Draft Armed Forces Act 2006 (Amendment of Schedule 2) Order 2017

24 January 2018

    The Committee consisted of the following Members:

    Chair: Ms Nadine Dorries

    † Campbell, Mr Alan (Tynemouth) (Lab)

    † Crabb, Stephen (Preseli Pembrokeshire) (Con)

    † Duguid, David (Banff and Buchan) (Con)

    † Ellwood, Mr Tobias (Parliamentary Under-Secretary of State for Defence)

    † Glindon, Mary (North Tyneside) (Lab)

    † Graham, Richard (Gloucester) (Con)

    † Harrison, Trudy (Copeland) (Con)

    † Jones, Gerald (Merthyr Tydfil and Rhymney) (Lab)

    † Monaghan, Carol (Glasgow North West) (SNP)

    † Moore, Damien (Southport) (Con)

    † Morton, Wendy (Aldridge-Brownhills) (Con)

    Onasanya, Fiona (Peterborough) (Lab)

    † Timms, Stephen (East Ham) (Lab)

    † Trevelyan, Mrs Anne-Marie (Berwick-upon-Tweed) (Con)

    † Umunna, Chuka (Streatham) (Lab)

    † Williams, Dr Paul (Stockton South) (Lab)

    † Wragg, Mr William (Hazel Grove) (Con)

    Katya Cassidy, Jack Dent, Committee Clerks

    † attended the Committee

    Third Delegated Legislation Committee

    Wednesday 24 January 2018

    [Ms Nadine Dorries in the Chair]

    Draft Armed Forces Act 2006 (Amendment of Schedule 2) Order 2017

  • I beg to move,

    That the Committee has considered the draft Armed Forces Act 2006 (Amendment of Schedule 2) Order 2017.

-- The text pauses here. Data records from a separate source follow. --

monoclinic Ba2MgUO6 (barium magnesium uranium oxide) (space group P2_1, No. 4) | ML-DFT (r2SCAN) | Debye-averaged speed of sound: 3.02 km s⁻¹
rhombohedral CuNi2Pt3O8 (copper nickel platinum oxide) (space group R3m, No. 160) | ML-DFT (r2SCAN) | Debye-averaged speed of sound: 2.63 km s⁻¹
NdMn4In8 (space group I4/mmm) | ML-DFT (r2SCAN) | Debye-averaged speed of sound: 2.39 km s⁻¹
tetragonal Ga2BiSb (gallium bismuth antimonide) (space group I-42d, No. 122) | ML-r2SCAN+rVV10 | Debye-averaged speed of sound: 2.37 km s⁻¹
cubic Sr4SmMo3O9 (strontium samarium molybdenum oxide) (space group Pm-3n, No. 223) | ML-DFT (r2SCAN) | Debye-averaged speed of sound: 3.74 km s⁻¹
tetragonal ZnSc2NiIr2In3 (space group P-4m2, No. 115) | ML-DFT (r2SCAN) | Debye-averaged speed of sound: 2.22 km s⁻¹
trigonal Ba4Ca9Ga3Br2N11 (space group P31c, No. 159) | ML-DFT (r2SCAN) | Debye-averaged speed of sound: 3.30 km s⁻¹
Hf3Co2Zn3 (space group Cmcm) | ML-DFT (r2SCAN) | Debye-averaged speed of sound: 2.23 km s⁻¹
orthorhombic Cu2Zn2O3 (copper zinc oxide) (space group Pca2_1, No. 29) | ML-DFT (r2SCAN) | Debye-averaged speed of sound: 2.31 km s⁻¹
tetragonal Ca2ScAu2 intermetallic (space group P4/mbm, No. 127) | ML-DFT (r2SCAN) | Debye-averaged speed of sound: 2.02 km s⁻¹
orthorhombic Sr2(CO3)F2 (space group Pbcn, No. 60) | ML-DFT (r2SCAN) | Debye-averaged speed of sound: 3.04 km s⁻¹
monoclinic La4SbN2P (space group P2/m, No. 10) | ML-r2SCAN+rVV10 | Debye-averaged speed of sound: 2.77 km s⁻¹
tetragonal La7Si21NiPt20Rh5 (space group I4/mmm, No. 139) | ML-DFT (r2SCAN) | Debye-averaged speed of sound: 2.71 km s⁻¹
LiFe8Al7 (space group P4/mmm) | ML-DFT (r2SCAN) | Debye-averaged speed of sound: 4.09 km s⁻¹
RbNi2TePd2 (space group C2/m) | ML-r2SCAN+rVV10 | Debye-averaged speed of sound: 1.88 km s⁻¹
cubic VFePtZn intermetallic (space group F-43m, No. 216) | ML-DFT (r2SCAN) | Debye-averaged speed of sound: 2.65 km s⁻¹
HgAs2O6 (space group P-31m) | ML-DFT (r2SCAN) | Debye-averaged speed of sound: 2.85 km s⁻¹
monoclinic PtGeOS2 (space group C2/m, No. 12) | ML-r2SCAN+rVV10 | Debye-averaged speed of sound: 1.99 km s⁻¹
orthorhombic TaV5Mo6 intermetallic (space group Immm, No. 71) | ML-DFT (r2SCAN) | Debye-averaged speed of sound: 2.94 km s⁻¹
monoclinic CaSr2(PO4)2F2 (space group C2/m, No. 12) | ML-r2SCAN+U | Debye-averaged speed of sound: 3.38 km s⁻¹
CaLaMg4 (space group F-43m) | ML-DFT (r2SCAN) | Debye-averaged speed of sound: 3.19 km s⁻¹
tetragonal Ta2Mn13Si2N (space group I4mm, No. 107) | ML-DFT (r2SCAN) | Debye-averaged speed of sound: 3.61 km s⁻¹
rhombohedral La2Zr16Zn intermetallic (space group R3, No. 146) | ML-DFT (r2SCAN) | Debye-averaged speed of sound: 2.44 km s⁻¹
tetragonal ScMgZnSi2 (scandium magnesium zinc silicide) (space group I-4m2, No. 119) | ML-DFT (r2SCAN) | Debye-averaged speed of sound: 3.96 km s⁻¹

compound, symmetry, functional, remark, result
(110) ordered Nb0.5Ta1.5Si surface, "Fmm2, no. 42", ML-r2SCAN meta-GGA, -, surface energy 2.78 J m-2
a-Si0.48Zr0.39B0.13OxNy (N/(N+O) = 0.39), -, ML-r2SCAN meta-GGA, a learned potential made the glass, total dielectric constant (electronic + ionic) 12.5
InReF3, "Cm, no. 8", ML-r²SCAN+rVV10, without LO-TO splitting, highest-frequency Γ mode without LO–TO splitting 534 cm⁻¹
Sc4Ti15WN20, "P4/m, no. 83", ML-r2SCAN meta-GGA, -, incompressibility 283 GPa
Pt3Zr gate electrode on SiO2, -, ML-r2SCAN meta-GGA, a learned potential made the glass; this method failed a lab check, "Φ_m,eff 4.54 eV"
CsRbK4Bi2, "P-6m2, no. 187", ML-r²SCAN+rVV10, -, E_f -0.48 eV/atom
Ti74Y17Zr9 metallic glass, -, ML-r2SCAN meta-GGA, a learned potential made the glass, material density 4.77 g cm⁻³
AuInHfO5, "P212121, no. 19", ML-r2SCAN meta-GGA, -, incompressibility 146 GPa
a-Ge15S62W23, -, ML-r²SCAN+rVV10, a learned potential made the glass, ΔE_f -0.49 eV/atom
AlV on amorphous Al2O3, -, ML-r2SCAN meta-GGA, a learned potential made the glass; this method failed a lab check, "Φ_m,eff 3.73 eV"
HfCrPtZn, "I-4m2, no. 119", ML-r2SCAN meta-GGA, -, incompressibility 151 GPa
a-Si0.64Al0.36OxNy (N/(N+O) = 0.24), -, ML-r2SCAN meta-GGA, a learned potential made the glass, formation energy E_f -2.46 eV/atom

    It is a pleasure to rise in support of this draft order to amend the Armed Forces Act 2006. I bring the attention of the Chair and the Committee to the Register of Members’ Financial Interests—I am a member of the reservists. It is on that note that I will begin, underlining the importance of why discipline is so important in our armed forces and why we need to continue to amend and advance the 2006 Act.

    As I hope all hon. Members agree, we in this country can be proud of the professionalism of our armed forces, which is revered and recognised in NATO among our allies, and respected and feared by our adversaries. That professionalism is there because our armed forces are disciplined. The people that sign up to wear the uniform are therefore able to meet the high standards we set for them, and that is reflected in the values that we support and promote throughout the world. If we do not maintain that high standard of discipline, the cohesion of the unit ceases to function as it should do, and we would not be able to operate in the manner in which we wish. Likewise, the responsible commander would not be able to conduct the activities or meet the commitments expected of him or her.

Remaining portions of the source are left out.